The Federal Government has continued its commitment to Open Government with two guest posts on the Australian Government Information Management Office (AGIMO) blog announcing the logistics of two key public sector information access initiatives.
Posted on the 31 January and 1 February 2011 respectively, the guest posts invite comment on the Freedom of Information Publication Scheme (IPS) and the Draft Public Sector Information Licensing Guidelines. Both projects involve increasing accessibility to agency information in response to the Gillard Government’s Declaration of Open Government in July 2010 and the recommendations of the Gov 2.0 taskforce.
The IPS, which will come into force 1 May 2011, requires agencies subject to the Freedom of Information Act 1982 (‘FOI Act’) to publish a broad range of information on their websites. The information, which should be available for inspection and purchase, may include agency plans, specified categories of information and any other data the agency is willing to proactively publish.
In a guest post on the AGIMO blog by the Office of the Australian Information Commissioner (OAIC), the statutory office established to implement the IPS, OAIC invited comment on their Issues Paper ‘Towards an Australian Government Information Management Policy’.
According to the Paper, the increased recognition of the importance of public access to government information has led to the FOI Act being amended to ‘promote a pro-disclosure culture across government and build a stronger foundation for more openness in government’.

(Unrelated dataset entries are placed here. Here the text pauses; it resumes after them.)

| formula | system | method | remark | adsorption energy (negative if bound) [eV] |
|---|---|---|---|---|
| GaCl3 on an a-SiO2 surface with an OH density of 4.1 nm⁻² | molecular adsorption, coverage 0.69 nm⁻² | HSE06-D3//r2SCAN+rVV10 | the same calculation in r2SCAN+rVV10 missed its lab check; one small patch, and a learned potential made the glass; counts from the monomer, though the vapour can be largely dimers; the surface is metastable, as it has a lower form | -1.35 |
When a 2D sheet of BiSbSeTe₂ (space group C2/m) (1L nanosheet) is calculated with PET-MAD-S 1.6+D3(BJ) (machine-learned potential), the heat of formation is -0.23 eV/atom. We ran DFT (LDA) on a 2D sheet of cadmium chloride (CdCl₂) (space group R-3m) (3 monolayers) and found that its electron affinity χ is 4.71 eV. We ran GLLB-SC on a 2D sheet of hafnium zirconium sulfide (HfZrS₄) (space group P2/m) (2 monolayers) (remark: doubtful) and found that its CBM effective mass is 0.47 m_0. We ran DFT-PBE on indium molybdenum oxide (In₂MoO₆) (space group P4₂/mnm) and found that its cell volume per atom is 12.7 Å^3/atom. When the (110) surface of L10 NiCu (space group P4/mmm) (7.0 Å film) is calculated with DFT (LDA), the work function is 5.18 eV. When the (110) face of tungsten molybdenum nitride (WMoN) (space group Imma) (4.5 Å thick film) is calculated with DFT-r2SCAN, the work function is 4.16 eV. When a film, in (100) orientation, of MgSiO₃ (~12 Å thick, indexed on the ordered crystal's axes, outermost O replaced by S) is calculated with DFT-PBEsol, the average nearest-neighbor distance is 1.752 angstrom, the thickness between the outermost atoms is 13.24 angstrom and the nearest-neighbour distance from a substitution site to the rest of the slab is 2.078 angstrom. We ran DFT-PBE on cesium rubidium tin chloride (CsRbSnCl₆) (space group F-43m) and found that its CBM effective mass is 0.53 m_0.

r2SCAN meta-GGA predicts that orthorhombic LiAcCd2O4 (space group Cmcm, orthorhombic) has an average net Bader charge per Li atom of 0.88 e, an average net Bader charge per Cd atom of 1.22 e, an average net Bader charge per Ac atom of 2.22 e and an average net Bader charge per O atom of -1.38 e. r2SCAN meta-GGA gives La2MgRh4Sb3 (space group P-4m2) a Rh–Sb nearest-neighbor distance of 2.57 angstrom, a Mg–Rh nearest-neighbor distance of 2.64 angstrom and a La–Rh nearest-neighbor distance of 3.36 angstrom.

The Freedom of Information Amendment (Reform) Act 2010, which was strongly influenced by key government reports such as Gov 2.0, Reinecke and Gershon, introduced the new IPS which would:
- Open public sector information to greater use and reuse outside government;
- Enhance participation in government through the use of Web 2.0 tools;
- Encourage a coordinated approach to government information policy; and
- Clarify the roles of key government information management agencies.
With this framework in mind, OAIC developed ten draft principles on open sector information:
1) Open access to information is the default position – information should be easily discoverable, understandable, freely reusable and proactively disclosed by agencies;
2) Effective information governance is vital, with management vested in a ‘senior executive information champion’, such as a CIO within the agency;
3) Robust information asset management frameworks should be in place;
4) Information should be findable;
5) Decision making processes should be sound;
6) Complaints processes should be transparent;
7) Information should be presented in open and accessible online formats;
8) Access should be charged appropriately;
9) Rights for reuse should be clear; and
10) The community should be engaged in the process.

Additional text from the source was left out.